This repo contains consensus-based unsupervised and semi-supervised methods for estimating the quality of complex annotations based on user-specified distance functions.
Unlike related methods (e.g. Dawid-Skene, ZenCrowd, etc.), the methods here are applicable to complex annotations: those that are not expressable as binary or categorical (multiple choice) responses. Some examples may include:
- Sequences - example response: [(4,18), (21,24), (102,112)]
- Free text - example response: "I made a repo today"
- Tree structure - example response: (S (NP I) (VP made (NP a repo) (NP today)))
- Image segments - example response: {"head":[(33,10), (89, 160)], "hand":[(20,210), (40,218)]}
The raw annotation dataset should contain columns for workerID, itemID, and annotation (named however you like). Unfortunately there are no command-line methods for running this right now, the user would need to write a python script or jupyter notebook.

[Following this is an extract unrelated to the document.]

First-principles data

Within r2SCAN+rVV10, Zn3Sn2CdO6 in P4mm is found to have a lattice constant a of 3.924 Å, a lattice constant c of 11.61 Å, a density of 5.961 g/cm³ and a mean distance to the nearest neighbour of 2.069 Å.
ZrTa6C7 in C2/m (+1% biaxial strain in the (001) plane) was studied in r2SCAN meta-GGA, where its lattice constant a equals 14.00 Å, its lattice constant b equals 3.211 Å, its lattice constant c equals 7.761 Å, its density equals 12.96 g/cm³, its mean distance to the nearest neighbour equals 2.236 Å and its shortest distance from Zr to its first shell of neighbours equals 2.305 Å.
Within DFT (PBEsol), Mn3B2 in P4/mbm (at 6 GPa) is found to have a lattice constant a of 5.367 Å, a lattice constant c of 2.881 Å, a density of 7.461 g/cm³, a mean distance to the nearest neighbour of 2.009 Å and a mean distance from the Mn site to its first shell of neighbours of 2.143 Å.
WSnCu6Se8 in F-43m was studied in r2SCAN meta-GGA, where its lattice constant a equals 11.30 Å, its density equals 6.060 g/cm³ and its mean distance to the nearest neighbour equals 2.421 Å.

This is because of the dependence on the user-specified distance function, which must be a python function of the following form:
def distance_fn(annotation1, annotation2):
# CODE
return scalar_result
Here is an example of how you might run this on a translations dataset:
import pandas as pd
from nltk.translate.gleu_score import sentence_gleu
import experiments
annotation_df = pd.read_csv("translations.csv")
distance_fn = lambda x,y: 1 - (sentence_gleu([x.split(" ")], y.split(" ")) + sentence_gleu([y.split(" ")], x.split(" "))) / 2
translation_experiment = experiments.RealExperiment(eval_fn=None,
label_colname="translation",
item_colname="sentence", uid_colname="worker",
distance_fn=dist_fn)
translation_experiment.setup(annotation_df)
translation_experiment.train()
The result would be the dictionary objects translation_experiment.bau_preds
, translation_experiment.sad_preds
, translation_experiment.mas_preds
containing the estimated best annotations per item according to the methods:
- BAU: chooses the annotation made by the worker who on average agrees most with consensus over the whole dataset.
- SAD: chooses the annotation closest to all other annotations for each item (like majority vote).
- MAS: chooses the annotation estimated to be best by a probabilistic model that considers both within-item consensus and worker average consensus.